= PROBLEM DESCRIPTION =
Repeat each of these records exactly.

= DATA FOR ANALYSIS =
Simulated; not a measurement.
{"formula": "Mg2PtZn", "space_group": "I-4m2", "property": "Bader charges", "method": {"name": "r²SCAN, with Bader's analysis of the density", "program": "our DFT code", "known_error": "In our tests on over 100 crystals, our DFT code's and VASP's mean charges of an element differed by 0.01 e in the median, and by about 0.3 e at most, in perchlorates, where our DFT code's match a calculation with all the electrons."}, "notes": ["A Bader charge is not an oxidation state: in a salt it's usually smaller, and in an alloy it also counts how the atoms share the space.", "Our own script averages the atoms' charges, and gives any maximum of the density on a bond between two like atoms of a non-metal or metalloid to those atoms.", "Electrons between the atoms, as in an electride, count as an atom's unless the density has a maximum there.", "The values leave out spin–orbit coupling."], "values": {"mean_charges_e": {"Mg": 1.56, "Pt": -2.56, "Zn": -0.56}, "mean_basin_volumes_Å3": {"Mg": 5.8, "Pt": 32.6, "Zn": 19.5}}, "structure": {"cell": {"a": 3.935, "c": 8.22}, "sites": [["Mg", "2a", 0, 0, 0], ["Mg", "2c", 0, 0.5, 0.25], ["Pt", "2b", 0, 0, 0.5], ["Zn", "2d", 0, 0.5, 0.75]], "relaxed_in": "r²SCAN", "starting_structure": "a calculated one from the Alexandria database"}, "ground_state": {"method": "r²SCAN", "program": "our DFT code", "energy_above_hull_meV_per_atom": 64, "magnetic_order": "none"}, "notes_on_the_results": {"notes": ["The remaining notes are on the crystal's structure and ground state.", "The crystal lies 64 meV per atom above another structure of this formula, one built by analogy with a form of Mg₂RhZn, in space group Cmcm."]}, "run_times": {"this_property": ["Our DFT code, r²SCAN single point with Bader charges (4 atoms, 3,456 k-points): 43 s on 4 vCPUs (Intel Xeon)."]}}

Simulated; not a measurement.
{"formula": "LuVO4", "space_group": "I4_1/amd", "property": "relaxed structure and ground state", "method": {"name": "vdW-DF3-opt2", "program": "VASP 6.6.1", "in_general": "The crystal is relaxed with density functional theory in VASP, a plane-wave PAW code, using vdW-DF3-opt2, a nonlocal van der Waals functional, with spin. DFT starts from a learned potential's guess (PET-MAD or PET-OMat) where that lies near the starting structure, and from the starting structure too where the guess goes far. A few collinear magnetic orders are tried wherever a moment survives, and the relaxation keeps the starting symmetry unless such an order lowers it. All this is at 0 K, for perfectly ordered crystals, without zero-point energy, spin–orbit coupling or a Hubbard U. VASP gives the energies, forces and stresses, and our own optimiser moves the atoms and the cell, with the stress corrected for the finite cutoff."}, "values": {"volume_Å3_per_atom": 12.83, "density_g_per_cm3": 6.25, "formation_energy_eV_per_atom": -3.173, "band_gap_eV": 2.87, "least_direct_gap_eV": 2.87, "magnetic_order": "none"}, "structure": {"origin_choice": 2, "cell": {"a": 7.034, "c": 6.223}, "sites": [["Lu", "4a", 0, 0.75, 0.125], ["V", "4b", 0, 0.25, 0.375], ["O", "16h", 0, 0.0626, 0.1992]], "relaxed_in": "vdW-DF3-opt2", "starting_structure": "a measured one from the Crystallography Open Database", "before_relaxation": {"space_group": "I4_1/amd", "origin_choice": 2, "cell": {"a": 7.023, "c": 6.23}, "sites": [["Lu", "4a", 0, 0.75, 0.125], ["V", "4b", 0, 0.25, 0.375], ["O", "16h", 0, 0.0638, 0.2039]]}}, "measured": ["Measured at 298 K: a = 7.023 Å and c = 6.230 Å (Patwe et al., American Mineralogist, 2009; COD 9013518). The relaxed volume is 0.2% larger. In the measured cell, the relaxed fractional coordinates put every atom within 0.03 Å of its measured place."], "notes_on_the_results": {"notes": ["Relaxed LuVO₄: space group I4_1/amd, 12 atoms in the primitive cell, 12.83 Å³ per atom, 6.25 g/cm³", "Neighbours: Lu has 8 O (4 at 2.25 and 4 at 2.41 Å) [distorted LuO₈ triangular dodecahedron]. V has 4 O at 1.71 Å [VO₄ tetrahedron, angles 101 to 114°]. O has 1 V at 1.71 Å and 2 Lu at 2.25 and 2.41 Å. The shortest Lu–V distance is 3.11 Å, Lu–Lu 3.85 Å and V–V 3.85 Å.", "Formation energy: −3.173 eV per atom, from hcp Lu (space group P6_3/mmc), bcc V (space group Im-3m) and O₂ molecules.", "Magnetism: no moments survive from a start with parallel spins.", "Band gap (vdW-DF3-opt2): 2.87 eV, direct, at Γ."]}, "run_times": {"this_calculation": ["VASP, vdW-DF3-opt2 single point, 2 runs (12 atoms): 62 s (5×5×5 k-mesh) and 68 s (3×3×3 k-mesh, spin-polarised, light settings) on 16 vCPUs (AMD EPYC).", "The learned potential PET-OMat, finite-difference Hessian to precondition DFT's relaxation (12 atoms): 10 s on 4 vCPUs (AMD EPYC).", "VASP, vdW-DF3-opt2 relaxation (12 atoms, 3×3×3 k-mesh, 4 steps): 1.8 min on 16 vCPUs (AMD EPYC).", "VASP, vdW-DF3-opt2 single point with band energies (12 atoms, 4×4×4 k-mesh, bands at 64 k-points): 98 s on 16 vCPUs (AMD EPYC).", "Together these used 91 vCPU-minutes."]}}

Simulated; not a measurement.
{"formula": "ZrC", "space_group": "Fm-3m", "property": "Raman spectrum", "method": {"name": "harmonic modes at Γ, from force constants by perturbation theory in r²SCAN", "program": "The DFT code, with our own scripts for the modes and their symmetries", "known_error": "In our tests on 8 metals, half of 23 measured Raman lines were met within 2.1%, but three were 13 to 15% off."}, "notes": ["The k-points can move a metal's low modes far: in our tests a denser mesh raised one by half in one metal, and made a large imaginary one real in another."], "structure": {"cell": {"a": 4.711}, "sites": [["Zr", "4a", 0, 0, 0], ["C", "4b", 0.5, 0.5, 0.5]], "relaxed_in": "r²SCAN", "starting_structure": "a measured one from the Crystallography Open Database"}, "values": {"lines_allowed_by_symmetry": 0, "strongest_line_cm-1": null, "strongest_line_percent_of_area": null, "strongest_line_efficiency_1e-9_per_cm_per_sr": 0, "total_efficiency_1e-9_per_cm_per_sr": 0, "lines": [], "optical_modes_by_where_symmetry_allows_them": {"infrared": "T1u"}}, "ground_state": {"method": "r²SCAN", "program": "dft", "energy_above_hull_meV_per_atom": 0, "magnetic_order": "none"}, "notes_on_the_results": {"notes": ["There is no first-order Raman line. Weaker scattering by pairs of phonons isn't calculated.", "A separate calculation of its harmonic spectrum, by frozen waves, found no imaginary mode at its own wavevectors."]}, "run_times": {"this_property": ["r²SCAN DFPT Γ-point phonons with their ground state (2 atoms, 20×20×20 k-mesh): 9 s on 16 vCPUs (AMD EPYC)."]}}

= RESULT =
Simulated; not a measurement.
{"formula": "Mg2PtZn", "space_group": "I-4m2", "property": "Bader charges", "method": {"name": "r²SCAN, with Bader's analysis of the density", "program": "our DFT code", "known_error": "In our tests on over 100 crystals, our DFT code's and VASP's mean charges of an element differed by 0.01 e in the median, and by about 0.3 e at most, in perchlorates, where our DFT code's match a calculation with all the electrons."}, "notes": ["A Bader charge is not an oxidation state: in a salt it's usually smaller, and in an alloy it also counts how the atoms share the space.", "Our own script averages the atoms' charges, and gives any maximum of the density on a bond between two like atoms of a non-metal or metalloid to those atoms.", "Electrons between the atoms, as in an electride, count as an atom's unless the density has a maximum there.", "The values leave out spin–orbit coupling."], "values": {"mean_charges_e": {"Mg": 1.56, "Pt": -2.56, "Zn": -0.56}, "mean_basin_volumes_Å3": {"Mg": 5.8, "Pt": 32.6, "Zn": 19.5}}, "structure": {"cell": {"a": 3.935, "c": 8.22}, "sites": [["Mg", "2a", 0, 0, 0], ["Mg", "2c", 0, 0.5, 0.25], ["Pt", "2b", 0, 0, 0.5], ["Zn", "2d", 0, 0.5, 0.75]], "relaxed_in": "r²SCAN", "starting_structure": "a calculated one from the Alexandria database"}, "ground_state": {"method": "r²SCAN", "program": "our DFT code", "energy_above_hull_meV_per_atom": 64, "magnetic_order": "none"}, "notes_on_the_results": {"notes": ["The remaining notes are on the crystal's structure and ground state.", "The crystal lies 64 meV per atom above another structure of this formula, one built by analogy with a form of Mg₂RhZn, in space group Cmcm."]}, "run_times": {"this_property": ["Our DFT code, r²SCAN single point with Bader charges (4 atoms, 3,456 k-points): 43 s on 4 vCPUs (Intel Xeon)."]}}

Simulated; not a measurement.
{"formula": "LuVO4", "space_group": "I4_1/amd", "property": "relaxed structure and ground state", "method": {"name": "vdW-DF3-opt2", "program": "VASP 6.6.1", "in_general": "The crystal is relaxed with density functional theory in VASP, a plane-wave PAW code, using vdW-DF3-opt2, a nonlocal van der Waals functional, with spin. DFT starts from a learned potential's guess (PET-MAD or PET-OMat) where that lies near the starting structure, and from the starting structure too where the guess goes far. A few collinear magnetic orders are tried wherever a moment survives, and the relaxation keeps the starting symmetry unless such an order lowers it. All this is at 0 K, for perfectly ordered crystals, without zero-point energy, spin–orbit coupling or a Hubbard U. VASP gives the energies, forces and stresses, and our own optimiser moves the atoms and the cell, with the stress corrected for the finite cutoff."}, "values": {"volume_Å3_per_atom": 12.83, "density_g_per_cm3": 6.25, "formation_energy_eV_per_atom": -3.173, "band_gap_eV": 2.87, "least_direct_gap_eV": 2.87, "magnetic_order": "none"}, "structure": {"origin_choice": 2, "cell": {"a": 7.034, "c": 6.223}, "sites": [["Lu", "4a", 0, 0.75, 0.125], ["V", "4b", 0, 0.25, 0.375], ["O", "16h", 0, 0.0626, 0.1992]], "relaxed_in": "vdW-DF3-opt2", "starting_structure": "a measured one from the Crystallography Open Database", "before_relaxation": {"space_group": "I4_1/amd", "origin_choice": 2, "cell": {"a": 7.023, "c": 6.23}, "sites": [["Lu", "4a", 0, 0.75, 0.125], ["V", "4b", 0, 0.25, 0.375], ["O", "16h", 0, 0.0638, 0.2039]]}}, "measured": ["Measured at 298 K: a = 7.023 Å and c = 6.230 Å (Patwe et al., American Mineralogist, 2009; COD 9013518). The relaxed volume is 0.2% larger. In the measured cell, the relaxed fractional coordinates put every atom within 0.03 Å of its measured place."], "notes_on_the_results": {"notes": ["Relaxed LuVO₄: space group I4_1/amd, 12 atoms in the primitive cell, 12.83 Å³ per atom, 6.25 g/cm³", "Neighbours: Lu has 8 O (4 at 2.25 and 4 at 2.41 Å) [distorted LuO₈ triangular dodecahedron]. V has 4 O at 1.71 Å [VO₄ tetrahedron, angles 101 to 114°]. O has 1 V at 1.71 Å and 2 Lu at 2.25 and 2.41 Å. The shortest Lu–V distance is 3.11 Å, Lu–Lu 3.85 Å and V–V 3.85 Å.", "Formation energy: −3.173 eV per atom, from hcp Lu (space group P6_3/mmc), bcc V (space group Im-3m) and O₂ molecules.", "Magnetism: no moments survive from a start with parallel spins.", "Band gap (vdW-DF3-opt2): 2.87 eV, direct, at Γ."]}, "run_times": {"this_calculation": ["VASP, vdW-DF3-opt2 single point, 2 runs (12 atoms): 62 s (5×5×5 k-mesh) and 68 s (3×3×3 k-mesh, spin-polarised, light settings) on 16 vCPUs (AMD EPYC).", "The learned potential PET-OMat, finite-difference Hessian to precondition DFT's relaxation (12 atoms): 10 s on 4 vCPUs (AMD EPYC).", "VASP, vdW-DF3-opt2 relaxation (12 atoms, 3×3×3 k-mesh, 4 steps): 1.8 min on 16 vCPUs (AMD EPYC).", "VASP, vdW-DF3-opt2 single point with band energies (12 atoms, 4×4×4 k-mesh, bands at 64 k-points): 98 s on 16 vCPUs (AMD EPYC).", "Together these used 91 vCPU-minutes."]}}

Simulated; not a measurement.
{"formula": "ZrC", "space_group": "Fm-3m", "property": "Raman spectrum", "method": {"name": "harmonic modes at Γ, from force constants by perturbation theory in r²SCAN", "program": "The DFT code, with our own scripts for the modes and their symmetries", "known_error": "In our tests on 8 metals, half of 23 measured Raman lines were met within 2.1%, but three were 13 to 15% off."}, "notes": ["The k-points can move a metal's low modes far: in our tests a denser mesh raised one by half in one metal, and made a large imaginary one real in another."], "structure": {"cell": {"a": 4.711}, "sites": [["Zr", "4a", 0, 0, 0], ["C", "4b", 0.5, 0.5, 0.5]], "relaxed_in": "r²SCAN", "starting_structure": "a measured one from the Crystallography Open Database"}, "values": {"lines_allowed_by_symmetry": 0, "strongest_line_cm-1": null, "strongest_line_percent_of_area": null, "strongest_line_efficiency_1e-9_per_cm_per_sr": 0, "total_efficiency_1e-9_per_cm_per_sr": 0, "lines": [], "optical_modes_by_where_symmetry_allows_them": {"infrared": "T1u"}}, "ground_state": {"method": "r²SCAN", "program": "dft", "energy_above_hull_meV_per_atom": 0, "magnetic_order": "none"}, "notes_on_the_results": {"notes": ["There is no first-order Raman line. Weaker scattering by pairs of phonons isn't calculated.", "A separate calculation of its harmonic spectrum, by frozen waves, found no imaginary mode at its own wavevectors."]}, "run_times": {"this_property": ["r²SCAN DFPT Γ-point phonons with their ground state (2 atoms, 20×20×20 k-mesh): 9 s on 16 vCPUs (AMD EPYC)."]}}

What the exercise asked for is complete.